▶ _Assigned task_:
Look below for the line that contains "InPt₂Zn [Pmm2], (010)", then copy it and each following line exactly, through and including the line that contains "InGa3Te3Se [P3m1], +1.5%".

▶ _Data for processing_:

━━━━━━━━

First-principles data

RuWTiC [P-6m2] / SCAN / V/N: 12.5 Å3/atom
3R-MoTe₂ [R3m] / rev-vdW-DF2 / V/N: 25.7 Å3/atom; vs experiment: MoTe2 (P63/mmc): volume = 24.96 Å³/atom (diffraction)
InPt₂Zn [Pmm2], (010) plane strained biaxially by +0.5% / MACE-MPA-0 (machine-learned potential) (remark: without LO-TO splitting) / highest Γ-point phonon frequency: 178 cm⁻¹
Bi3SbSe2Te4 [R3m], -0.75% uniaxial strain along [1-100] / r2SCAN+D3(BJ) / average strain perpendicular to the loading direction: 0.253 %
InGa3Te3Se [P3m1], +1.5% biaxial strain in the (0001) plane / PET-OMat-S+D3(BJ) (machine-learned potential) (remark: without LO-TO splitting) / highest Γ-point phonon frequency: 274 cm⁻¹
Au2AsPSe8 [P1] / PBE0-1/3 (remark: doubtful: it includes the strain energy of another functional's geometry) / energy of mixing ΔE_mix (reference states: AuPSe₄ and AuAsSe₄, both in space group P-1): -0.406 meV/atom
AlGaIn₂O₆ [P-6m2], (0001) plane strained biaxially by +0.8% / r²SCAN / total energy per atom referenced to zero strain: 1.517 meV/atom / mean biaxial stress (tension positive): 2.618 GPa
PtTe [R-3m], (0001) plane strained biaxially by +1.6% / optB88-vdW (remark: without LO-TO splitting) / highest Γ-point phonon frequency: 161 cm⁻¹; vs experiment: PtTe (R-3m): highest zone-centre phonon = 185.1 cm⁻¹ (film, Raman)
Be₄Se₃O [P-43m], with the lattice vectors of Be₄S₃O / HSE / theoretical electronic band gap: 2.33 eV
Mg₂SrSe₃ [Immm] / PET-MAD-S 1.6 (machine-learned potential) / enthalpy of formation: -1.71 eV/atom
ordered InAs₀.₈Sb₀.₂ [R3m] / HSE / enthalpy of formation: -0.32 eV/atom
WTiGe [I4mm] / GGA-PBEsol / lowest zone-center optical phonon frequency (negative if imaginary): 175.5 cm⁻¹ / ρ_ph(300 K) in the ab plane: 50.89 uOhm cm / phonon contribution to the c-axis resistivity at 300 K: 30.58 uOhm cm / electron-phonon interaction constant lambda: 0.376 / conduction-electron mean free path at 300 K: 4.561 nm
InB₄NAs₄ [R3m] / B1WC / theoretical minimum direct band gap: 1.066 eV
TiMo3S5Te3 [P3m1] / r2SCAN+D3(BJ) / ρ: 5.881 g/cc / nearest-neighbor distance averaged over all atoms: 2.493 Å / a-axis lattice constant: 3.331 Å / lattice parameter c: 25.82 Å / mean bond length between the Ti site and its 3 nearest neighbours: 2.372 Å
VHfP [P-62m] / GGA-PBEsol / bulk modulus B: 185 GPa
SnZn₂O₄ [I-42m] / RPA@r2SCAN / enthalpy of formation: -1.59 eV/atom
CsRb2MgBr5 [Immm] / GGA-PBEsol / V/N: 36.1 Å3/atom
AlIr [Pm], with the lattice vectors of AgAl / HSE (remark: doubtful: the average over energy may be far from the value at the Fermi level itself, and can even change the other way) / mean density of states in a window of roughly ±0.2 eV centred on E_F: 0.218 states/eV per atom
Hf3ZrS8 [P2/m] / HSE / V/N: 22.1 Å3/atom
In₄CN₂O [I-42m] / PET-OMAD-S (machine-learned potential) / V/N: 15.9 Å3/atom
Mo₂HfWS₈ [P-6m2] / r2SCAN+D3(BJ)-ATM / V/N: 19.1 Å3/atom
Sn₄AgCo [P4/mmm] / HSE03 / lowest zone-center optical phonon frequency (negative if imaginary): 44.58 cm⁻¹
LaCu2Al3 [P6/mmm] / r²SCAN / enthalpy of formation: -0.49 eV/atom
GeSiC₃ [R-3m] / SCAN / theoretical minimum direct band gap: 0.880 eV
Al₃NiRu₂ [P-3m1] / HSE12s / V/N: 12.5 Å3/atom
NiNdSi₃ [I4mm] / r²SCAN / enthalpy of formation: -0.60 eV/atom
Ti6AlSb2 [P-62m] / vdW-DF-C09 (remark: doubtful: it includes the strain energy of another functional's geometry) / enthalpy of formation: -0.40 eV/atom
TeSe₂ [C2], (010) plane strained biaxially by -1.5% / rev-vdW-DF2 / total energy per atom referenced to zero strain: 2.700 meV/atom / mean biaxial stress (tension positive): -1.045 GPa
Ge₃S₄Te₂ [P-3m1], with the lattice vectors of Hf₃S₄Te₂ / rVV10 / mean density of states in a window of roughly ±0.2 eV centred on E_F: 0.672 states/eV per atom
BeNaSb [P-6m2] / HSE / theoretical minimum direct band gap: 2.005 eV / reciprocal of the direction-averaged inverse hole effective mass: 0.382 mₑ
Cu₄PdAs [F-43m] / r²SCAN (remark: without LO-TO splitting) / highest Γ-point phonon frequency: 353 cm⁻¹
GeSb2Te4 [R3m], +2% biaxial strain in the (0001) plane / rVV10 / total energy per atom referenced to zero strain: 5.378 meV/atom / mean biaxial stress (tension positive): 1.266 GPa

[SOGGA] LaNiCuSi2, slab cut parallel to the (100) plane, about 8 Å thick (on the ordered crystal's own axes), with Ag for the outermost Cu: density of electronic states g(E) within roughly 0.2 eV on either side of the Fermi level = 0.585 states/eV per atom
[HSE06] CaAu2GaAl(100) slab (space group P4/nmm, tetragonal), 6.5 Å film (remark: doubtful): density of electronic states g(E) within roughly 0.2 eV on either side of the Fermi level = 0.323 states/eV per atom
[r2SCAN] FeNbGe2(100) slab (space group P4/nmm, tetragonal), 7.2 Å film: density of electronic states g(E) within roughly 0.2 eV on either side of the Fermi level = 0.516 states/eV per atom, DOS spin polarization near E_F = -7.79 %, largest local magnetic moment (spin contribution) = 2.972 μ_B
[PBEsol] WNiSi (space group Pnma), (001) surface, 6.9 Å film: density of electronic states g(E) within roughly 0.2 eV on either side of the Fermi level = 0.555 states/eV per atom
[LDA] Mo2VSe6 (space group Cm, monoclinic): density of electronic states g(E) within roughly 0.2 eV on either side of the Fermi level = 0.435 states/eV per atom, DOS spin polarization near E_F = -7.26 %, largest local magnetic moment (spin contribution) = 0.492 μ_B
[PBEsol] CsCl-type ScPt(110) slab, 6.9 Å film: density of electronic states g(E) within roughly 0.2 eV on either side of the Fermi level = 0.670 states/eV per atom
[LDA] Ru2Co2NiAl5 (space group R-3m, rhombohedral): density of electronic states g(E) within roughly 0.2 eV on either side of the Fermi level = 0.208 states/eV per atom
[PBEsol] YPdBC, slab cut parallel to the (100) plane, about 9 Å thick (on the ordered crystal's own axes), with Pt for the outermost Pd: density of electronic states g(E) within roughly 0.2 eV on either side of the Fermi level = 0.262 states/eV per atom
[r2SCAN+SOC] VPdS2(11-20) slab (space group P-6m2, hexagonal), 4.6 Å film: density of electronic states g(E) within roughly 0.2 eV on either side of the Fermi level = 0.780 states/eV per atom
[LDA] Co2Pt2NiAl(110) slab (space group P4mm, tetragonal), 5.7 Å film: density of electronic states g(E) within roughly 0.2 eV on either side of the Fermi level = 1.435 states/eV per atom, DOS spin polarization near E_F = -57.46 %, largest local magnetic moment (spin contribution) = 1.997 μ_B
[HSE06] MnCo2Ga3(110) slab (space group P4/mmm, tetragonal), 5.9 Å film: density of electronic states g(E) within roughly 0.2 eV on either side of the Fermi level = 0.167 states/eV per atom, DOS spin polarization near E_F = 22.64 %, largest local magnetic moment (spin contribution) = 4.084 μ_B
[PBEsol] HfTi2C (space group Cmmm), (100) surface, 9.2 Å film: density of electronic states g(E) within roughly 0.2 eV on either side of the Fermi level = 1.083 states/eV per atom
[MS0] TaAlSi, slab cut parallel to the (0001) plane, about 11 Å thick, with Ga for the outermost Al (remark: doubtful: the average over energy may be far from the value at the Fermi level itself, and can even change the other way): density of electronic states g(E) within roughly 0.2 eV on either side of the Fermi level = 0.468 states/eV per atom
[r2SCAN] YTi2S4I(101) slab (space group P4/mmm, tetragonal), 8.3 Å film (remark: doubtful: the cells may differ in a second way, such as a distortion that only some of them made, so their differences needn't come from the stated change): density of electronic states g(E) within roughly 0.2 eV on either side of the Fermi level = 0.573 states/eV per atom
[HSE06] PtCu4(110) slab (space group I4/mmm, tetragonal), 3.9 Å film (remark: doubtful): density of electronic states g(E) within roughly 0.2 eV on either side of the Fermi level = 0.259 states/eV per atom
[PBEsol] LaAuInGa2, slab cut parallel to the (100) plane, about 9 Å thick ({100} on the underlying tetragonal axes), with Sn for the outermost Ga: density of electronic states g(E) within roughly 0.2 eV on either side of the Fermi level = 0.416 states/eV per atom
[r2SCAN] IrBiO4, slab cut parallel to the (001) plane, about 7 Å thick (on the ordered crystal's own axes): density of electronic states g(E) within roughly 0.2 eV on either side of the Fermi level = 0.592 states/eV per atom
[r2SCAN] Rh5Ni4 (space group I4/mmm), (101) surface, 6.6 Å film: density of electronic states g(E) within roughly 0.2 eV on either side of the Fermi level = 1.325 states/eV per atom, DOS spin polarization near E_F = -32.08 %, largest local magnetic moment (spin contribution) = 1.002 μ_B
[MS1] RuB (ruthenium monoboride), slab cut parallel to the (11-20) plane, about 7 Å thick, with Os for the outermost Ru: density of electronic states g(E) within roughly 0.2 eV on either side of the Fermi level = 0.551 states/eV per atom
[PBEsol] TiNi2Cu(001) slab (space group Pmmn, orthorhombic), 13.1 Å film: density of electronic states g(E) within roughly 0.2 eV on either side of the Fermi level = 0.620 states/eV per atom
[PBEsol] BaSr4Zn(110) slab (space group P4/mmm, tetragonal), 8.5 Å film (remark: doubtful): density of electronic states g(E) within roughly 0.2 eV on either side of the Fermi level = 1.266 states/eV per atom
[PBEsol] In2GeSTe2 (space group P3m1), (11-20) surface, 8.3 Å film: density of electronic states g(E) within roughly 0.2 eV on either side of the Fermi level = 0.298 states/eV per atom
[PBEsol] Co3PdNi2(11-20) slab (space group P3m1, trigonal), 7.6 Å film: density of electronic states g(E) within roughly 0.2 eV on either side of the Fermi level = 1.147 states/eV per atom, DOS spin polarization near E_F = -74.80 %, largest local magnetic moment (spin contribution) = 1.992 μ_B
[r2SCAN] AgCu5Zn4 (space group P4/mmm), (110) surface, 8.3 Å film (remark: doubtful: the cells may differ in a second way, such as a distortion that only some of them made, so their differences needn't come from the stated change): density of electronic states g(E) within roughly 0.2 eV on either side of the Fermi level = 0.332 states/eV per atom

━━━━━━━━

▶ _Solution for this exercise_:
InPt₂Zn [Pmm2], (010) plane strained biaxially by +0.5% / MACE-MPA-0 (machine-learned potential) (remark: without LO-TO splitting) / highest Γ-point phonon frequency: 178 cm⁻¹
Bi3SbSe2Te4 [R3m], -0.75% uniaxial strain along [1-100] / r2SCAN+D3(BJ) / average strain perpendicular to the loading direction: 0.253 %
InGa3Te3Se [P3m1], +1.5% biaxial strain in the (0001) plane / PET-OMat-S+D3(BJ) (machine-learned potential) (remark: without LO-TO splitting) / highest Γ-point phonon frequency: 274 cm⁻¹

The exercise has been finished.